From Big Data to Big Indicators:
As Andrew Zolli explains in Stanford Social Innovation Review, we are moving into an era when machine learning will tap the power of Big Data to create “Big Indicators” that help us track the health of the Earth.
Imagine a daily, accurate, and continuously updated tally of the amount of carbon lost through deforestation; or a precise measure of the net loss of biodiversity; or real-time, spatially explicit assessment of the number of people entering (or exiting) poverty; or an actionable estimate of the total value of coastal infrastructure at risk from extreme weather events. These are big indicators.

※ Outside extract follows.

Computed values

Calculations on an isolated slab with 3 metal-atom layers built from bulk ferroelectric Pca21 Hf$_{0.5}$Zr$_{0.5}$O$_{2}$ in the (001) orientation (polarization along the c axis, alternating Hf/Zr layers, OH⁻ added to the positive side and H⁺ to the negative side, 1 of each per 26 Å² surface cell) with r²SCAN+rVV10 (remark: not checked against measurements) yield a surface stress component parallel to the 5.04 Å lattice vector (positive = tensile) of 1.74 N/m, a surface stress perpendicular to the 5.04 Å cell edge (tensile positive) of -0.63 N/m and an absolute in-plane shear surface stress parallel to the 5.04 Å cell edge of 1.61 N/m. With r²SCAN+rVV10, we obtain for an isolated slab with 8 metal-atom layers built from bulk P42/nmc HfO$_{2}$ in the (110) orientation ((a, b, c) = (3.6, 3.6, 5.2) Å for indexing, 2:1 F-for-O exchange on both faces, 2 O replaced per face per 26 Å² cell) (remark: not checked against measurements; it may have no barrier to the lower form; only metastable) a surface stress component parallel to the 5.04 Å lattice vector (positive = tensile) of 0.07 N/m, a surface stress perpendicular to the 5.04 Å cell edge (tensile positive) of -2.99 N/m and an absolute in-plane shear surface stress parallel to the 5.04 Å cell edge of 0.01 N/m.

“Google Duplex” AI Conversing with Real People:
This is amazing technology. Google’s voice recognition technology and voice synthesis technology are coming together in something called Google Duplex. The results are chillingly good, and, like all technology, this one has the potential for great good and terrible harm. Watch this demo showing Google Assistant scheduling a hair appointment with a real human over the phone:
These technologies will utterly change the way we relate to organizations. As companies automate communications with us and we with them, we will increasingly be communicating through what I call a “bot sandwich.”
Google and “Digital Well-Being”:
The above Duplex technology could be classified as part of Google’s new “Digital Well-Being” initiative. Through it, the company is helping people to achieve “Time Well Spent,” which apparently is a thing now, with its own “TWS” acronym, and even its own nonprofit.
Is AI Really a Black Box?
Greg Corrado, Principle Scientist at Google and co-founder of the Google Brain program has this to say about AI transparency:
There’s this pathology that AI or deep learning is a black box, but it really isn’t. We didn’t study how it works because, for a long time, it really didn’t work well. But now that it’s working well, there are a lot of tools and techniques that go into examining how these systems work.
It’s critical that we share as much as possible about how these things work, I don’t believe these technologies should live in walled gardens but instead we should develop tools that can be used by everyone in the community … The same tools that my applied machine learning team uses to tackle problems that we’re interested in, those same tools are accessible to you to try to solve the same problems in the same way.
Very interesting articles. The Google Duplex was particularly fascinating, as is Google itself. Recently I went to Google Maps to locate an address in Fort Myers. In the same general vicinity was the location of my dentist, an address I had searched previously. On the map, it had a location and name of the dentist, but also on the map, it had the date and time of my next appointment! The appointment had been made in person, and I had no gmail communication with the office about it. So it puzzles me, how Google obtained that information and saw fit to put in on the map, when I was not searching for that address. Obviously I have very basic knowledge of such things, but this was amazing to me.
Thanks, Bill. That is quite amazing about the Google Maps trick. They fairly regularly pull stuff from email, but I’m wondering in this case whether you may have entered it into Google Calendar and it picked it up from that.